Brief → Among the entries that follow, the required portion opens with the line containing "orthorhombic indium titanium" and closes with the line containing "250 °C of 6.9.". Give that portion again exactly, and nothing else.

(Stored items)
....

| formula | space group | system | theory | remark | result | experiment |
|---|---|---|---|---|---|---|
| orthorhombic TiW3 intermetallic | Immm | - | r²SCAN | - | density ρ 15.71 g/cc; E_compound − E_competing phases 23 meV/atom; cohesive energy per atom 7.20 eV atom⁻¹; total density of states (TDOS) at E_F 0.74 per eV per atom | - |
| tetragonal neodymium zinc sulfide (Nd4ZnS3) | I4/mmm | - | r²SCAN | 4f moments left out | magnetization M 0.00 μB per atom | - |
| monoclinic V(BF4)2 | C2/m | - | r²SCAN+U+rVV10 | the magnetic order is undecided | maximum local magnetic moment 2.30 μ_B; J_s 0.28 T; energy of the lowest non-ferromagnetic order relative to the ferromagnetic state 0.0 meV per magnetic atom | - |
| monoclinic ordered CuGaTe1.5Se0.5 | C2 | - | r²SCAN | - | density ρ 5.84 g/cc; E_compound − E_competing phases 12 meV/atom; cohesive energy per atom 3.24 eV atom⁻¹ | - |
| rhombohedral lithium platinum silicide (Li4Pt3Si) | R32 | (10-11) slab | r²SCAN | - | vacuum work function 3.15 eV | - |
| monoclinic scandium selenide (Sc5Se2) | C2/c | (310) slab | r²SCAN | - | specific surface energy 1.04 J/m^2 | - |
| wurtzite LiBr | P63mc | - | HSE | - | calculated E_g^dir 6.21 eV | LiBr (NaCl structure, Fm-3m): band gap 7.95 eV |
| fluorite-type PtGa2 | Fm-3m | - | r²SCAN | - | bulk modulus B 135 GPa | - |
| orthorhombic indium titanium oxide (In2TiO5) | Pnma | - | r²SCAN | - | magnetization M 0.00 μB per atom | - |
| monoclinic sodium silver oxide (Na5AgO4) | C2/m | (11-1) slab | r²SCAN | - | E_vac − E_VBM 3.23 eV | - |
| delafossite CuAlO2 | R-3m | - | G0W0 with the Bethe-Salpeter equation (from r²SCAN) | - | G0W0-BSE energy of the first direct exciton 2.78 eV; calculated exciton binding energy included in the optical gap 0.45 eV | - |
| trigonal barium bismuth oxide (BaBi2O6) | P-31m | - | r²SCAN+rVV10 | - | bulk modulus B 80 GPa | - |
| tetragonal In2GeSe | I-42d | - | HSE | - | calculated E_g^dir 0.39 eV; density ρ 5.33 g/cc; E_compound − E_competing phases 20 meV/atom | - |
| trigonal TiRu3Be8 intermetallic | P3m1 | - | r²SCAN | - | modulus of rigidity (G) 144 GPa; elastic modulus 347 GPa | - |
| (10-11) hexagonal Be3Al2Si6O18 surface | P6/mcc | - | r²SCAN | - | specific surface energy 1.68 J/m^2 | - |
| MgIn | P4/mmm | - | r²SCAN | - | volume per atom 22.7 A^3/atom | volume 23.03 Å³/atom (diffraction) |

According to transition-state theory on rev-vdW-DF2//r2SCAN+rVV10, the reaction Ru(tmm)(CO)3 → Ru(tmm)(CO)2* + CO* (Ru(tmm)(CO)3 = tricarbonyl(trimethylenemethane)ruthenium) on clean Ir(111) (10 Pa gas pressure, 1.02 nm² cell) (remark: this method missed its lab check on sticking probabilities; the adsorbed molecule has a nearly broken bond) has a decadic logarithm of the rate coefficient in s⁻¹ for reaction out of the adsorbed state at 250 °C of 6.9.
According to harmonic transition-state theory on rev-vdW-DF2, ScHBr2* → ScBr2* + H* on Al/Sc-terminated Al3Sc(111) (remark: this method missed its lab check on barriers) has a log10 of the forward rate coefficient in s⁻¹ at 200 °C of 11.2, a log10 of the forward rate coefficient in s⁻¹ at 300 °C of 11.6, a log10 of the forward rate coefficient in s⁻¹ at 400 °C of 11.8 and a lg(k_rev/s⁻¹) at 300 °C, site-normalised, unit coverages of 10.9.
According to rev-vdW-DF2 on r2SCAN+rVV10 geometries, the reaction Si-O + HCl → Si-Cl + H-O of one molecule with one Si-O bond in porous OSG low-k dielectric (SiCOH) with Si:CH3 = 3:2 (represented by Si27C18O45H54) (one bond chosen as representative, 1.62 Å long, coordination 3 O + 1 C at the attacked Si and 2 Si at the leaving O, angle at that O 141°) (remark: the same calculation in r2SCAN+rVV10 missed its lab check on reaction energies; the glass is a bond-switching model) has a reaction energy relative to the gas-phase molecule and the pristine glass (negative = exothermic) of 0.35 eV.
According to B2GP-PLYP-D3(BJ)//ωB97X-D3(BJ), the dissociative attachment of a free electron to Zn(GeH3)Cl (gas phase, products Zn(GeH3)⁻ and Cl) (remark: not checked against measurements) has an E_th (thermochemical, 0 K) of 3.06 eV.
According to transition-state theory on rev-vdW-DF2//r2SCAN+rVV10, the reaction Ru(EtCp)2 → C14H17Ru* + H* (by C-H scission; Ru(EtCp)2 = bis(ethylcyclopentadienyl)ruthenium) at a full inhibitor layer of acetic acid (bound by AcOH → C2H3O* + O* + ½ H2; 3.9 per nm²) on clean Mo(110) (10 Pa gas pressure, 1.54 nm² cell) (remark: not checked against measurements; assumes that the H is carried off; with estimated vibrations) has a base-10 logarithm of the per-site net rate in s⁻¹ at 150 °C, assuming no competing reactions of -9.5, a base-10 logarithm of the per-site net rate in s⁻¹ at 250 °C, assuming no competing reactions of -8.0 and a base-10 logarithm of the per-site net rate in s⁻¹ at 350 °C, assuming no competing reactions of -6.9.
At the r2SCAN level, Si substituting for Ni at the coincidence interface of Pnma NiSi(010) with Ta-terminated WC-type TaN(0001) (one antisite in an interface area of 1.42 nm², surface-cell ratio 5:19, relative rotation 7.4°, mismatch accommodated in TaN (3.5%, -3%)) (remark: not checked against measurements; an idealized interface, with no sites tried inside the TaN; a lower, rearranged form on a fracture surface isn't counted; the host has moments that may be an artifact; the conductor would break within itself first) shows a free-surface segregation energy from a substitutional site in bulk NiSi (negative if bound) (antisite atom on the TaN fracture surface) of -2.43 eV.
According to optB88-vdW//rev-vdW-DF2, the reaction 2 RuCp2(g) + 3 SiH4(g) → Ru2Si3(s) + 10 C2H2(g) + 6 H2(g) (remark: this method missed its lab check, putting depositions too far uphill) has a reaction energy from total electronic energies of 17.23 eV, a ΔG_rxn (200 °C, each gas at 1 bar) of 8.05 eV, a ΔG_rxn (300 °C, each gas at 1 bar) of 6.35 eV and a ΔG_rxn (400 °C, each gas at 1 bar) of 4.63 eV.
At the LAK on r2SCAN geometries level, an O atom (bonded to 3 Ga; 3.27 Å from the defect) at an O vacancy holding two H (charge 0; as two H on metals; the missing O was bonded to 3 Ga; nearest metals Ga at 1.6 Å, Ga at 2.2 Å, Ga at 3.1 Å, Zn at 3.2 Å and Ga at 3.3 Å) in amorphous gallium zinc oxide with an atomic Ga:Zn ratio of 2:1 (remark: such values missed their lab check; a learned potential made the glass) shows a C_Q(¹⁷O) of 4.31 MHz.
Computed values

According to DFT-PBE, tetragonal Cs<sub>5</sub>GdO<sub>4</sub> (space group I-4) has a heat of formation of -1.60 eV atom⁻¹.
According to r2SCAN+rVV10, tetragonal MnReO<sub>2</sub>Cl<sub>4</sub> (space group I4/m) has a heat of formation of -1.35 eV atom⁻¹.
According to r2SCAN+rVV10, monoclinic VI<sub>2</sub> (space group P2/m) has a net magnetization of 1.00 μB/atom.
According to r2SCAN+U, Cs2MnF4 (space group Pnma) has a V/N of 22.5 Å^3/atom.
At the the RPA on the volume (on PBEsol's orbitals) level, cubic BeAl<sub>2</sub>S<sub>4</sub> (space group Fd-3m) shows an equilibrium volume V<sub>0</sub> within the random phase approximation (RPA) of 16.37 Å^3/atom.
At the r2SCAN+rVV10 level, monoclinic Na<sub>2</sub>RuIrO<sub>6</sub> (space group P2<sub>1</sub>/c) shows a V/N of 10.5 Å^3/atom.
At the DFT (r2SCAN) level, Au4In3Sn5 (space group P21) shows a V/N of 24.5 Å^3/atom.
According to DFT-PBE, trigonal LiAl<sub>2</sub>B<sub>2</sub> (space group P3m1) has a net magnetization of 0.00 μB/atom.
According to DFT (r2SCAN), orthorhombic CsYNb<sub>2</sub>O<sub>7</sub> (space group Amm2) has a density ρ of 5.05 g/cm3 and a cohesive energy of 6.44 eV atom⁻¹.
According to r2SCANh, monoclinic TiO<sub>2</sub> (space group C2) has a calculated band gap E<sub>g</sub> of 4.04 eV. Experiment gives TiO2 (phase not stated) a band gap of 3.2 eV (pure).
According to r2SCAN+rVV10, orthorhombic SrAl<sub>2</sub>Se<sub>4</sub> (space group Cccm) has a shear modulus μ of 23 GPa and a tensile modulus of 57 GPa.
According to DFT (r2SCAN), Ag2Nb4O11 (space group Cm) has a net magnetization of 0.00 μB/atom.
According to r2SCAN+rVV10, rhombohedral RbLuO<sub>2</sub> (space group R-3m) has a K<sub>0</sub> of 98 GPa.
According to DFT (r2SCAN), Cs2BiInI6 (space group I4/m) has a heat of formation of -1.06 eV atom⁻¹.
According to DFT (r2SCAN), hexagonal K<sub>2</sub>CO<sub>3</sub> (space group P-62m) has a heat of formation of -1.89 eV atom⁻¹. When K2CO3 (monoclinic, P21/c) is measured, the formation enthalpy is -273.93 kcal/mol, or -1.9798 eV/atom.
According to DFT (r2SCAN), tetragonal Ti<sub>5</sub>GeTe<sub>2</sub> (space group I4/mcm) has a shear modulus μ of 62 GPa and a tensile modulus of 161 GPa.
According to r2SCAN+rVV10, cubic Bi<sub>2</sub>O<sub>3</sub> (space group Fd-3m) has a K<sub>0</sub> of 41 GPa. As measured, Bi2O3 (alpha, monoclinic, P21/c) has a bulk modulus of 85.4 GPa (powder, 300 K, high-pressure synchrotron XRD).
According to DFT (r2SCAN), tetragonal LiLaMnGe<sub>2</sub> (space group I-4m2) has a heat of formation of -0.66 eV atom⁻¹.
At the DFT-PBE level, orthorhombic EuIr<sub>5</sub>P<sub>3</sub> (space group Cmcm) shows a net magnetization of 0.00 μB/atom.
According to DFT (r2SCAN), triclinic Ag<sub>3</sub>VO<sub>4</sub> (space group P-1) (no spin) has a V/N of 14.2 Å^3/atom. As measured, Ag3VO4 (C2/c) has a volume of 14.55 Å³/atom (153 K, diffraction).
According to r2SCAN+rVV10, tetragonal TlOCl (space group P4/nmm) has a V/N of 16.9 Å^3/atom.
At the hybrid DFT (HSE06) level, half-Heusler TaCoSn (space group F-43m) shows a calculated band gap E<sub>g</sub> of 1.53 eV.
At the hybrid DFT (HSE06) level, KTmS2 (space group R-3m) shows a heat of formation of -2.08 eV atom⁻¹.
At the DFT (r2SCAN) level, hexagonal KPd<sub>3</sub>Pb<sub>2</sub> (space group P6/mmm) shows a V/N of 23.2 Å^3/atom.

....

Written answer →
| orthorhombic indium titanium oxide (In2TiO5) | Pnma | - | r²SCAN | - | magnetization M 0.00 μB per atom | - |
| monoclinic sodium silver oxide (Na5AgO4) | C2/m | (11-1) slab | r²SCAN | - | E_vac − E_VBM 3.23 eV | - |
| delafossite CuAlO2 | R-3m | - | G0W0 with the Bethe-Salpeter equation (from r²SCAN) | - | G0W0-BSE energy of the first direct exciton 2.78 eV; calculated exciton binding energy included in the optical gap 0.45 eV | - |
| trigonal barium bismuth oxide (BaBi2O6) | P-31m | - | r²SCAN+rVV10 | - | bulk modulus B 80 GPa | - |
| tetragonal In2GeSe | I-42d | - | HSE | - | calculated E_g^dir 0.39 eV; density ρ 5.33 g/cc; E_compound − E_competing phases 20 meV/atom | - |
| trigonal TiRu3Be8 intermetallic | P3m1 | - | r²SCAN | - | modulus of rigidity (G) 144 GPa; elastic modulus 347 GPa | - |
| (10-11) hexagonal Be3Al2Si6O18 surface | P6/mcc | - | r²SCAN | - | specific surface energy 1.68 J/m^2 | - |
| MgIn | P4/mmm | - | r²SCAN | - | volume per atom 22.7 A^3/atom | volume 23.03 Å³/atom (diffraction) |

According to transition-state theory on rev-vdW-DF2//r2SCAN+rVV10, the reaction Ru(tmm)(CO)3 → Ru(tmm)(CO)2* + CO* (Ru(tmm)(CO)3 = tricarbonyl(trimethylenemethane)ruthenium) on clean Ir(111) (10 Pa gas pressure, 1.02 nm² cell) (remark: this method missed its lab check on sticking probabilities; the adsorbed molecule has a nearly broken bond) has a decadic logarithm of the rate coefficient in s⁻¹ for reaction out of the adsorbed state at 250 °C of 6.9.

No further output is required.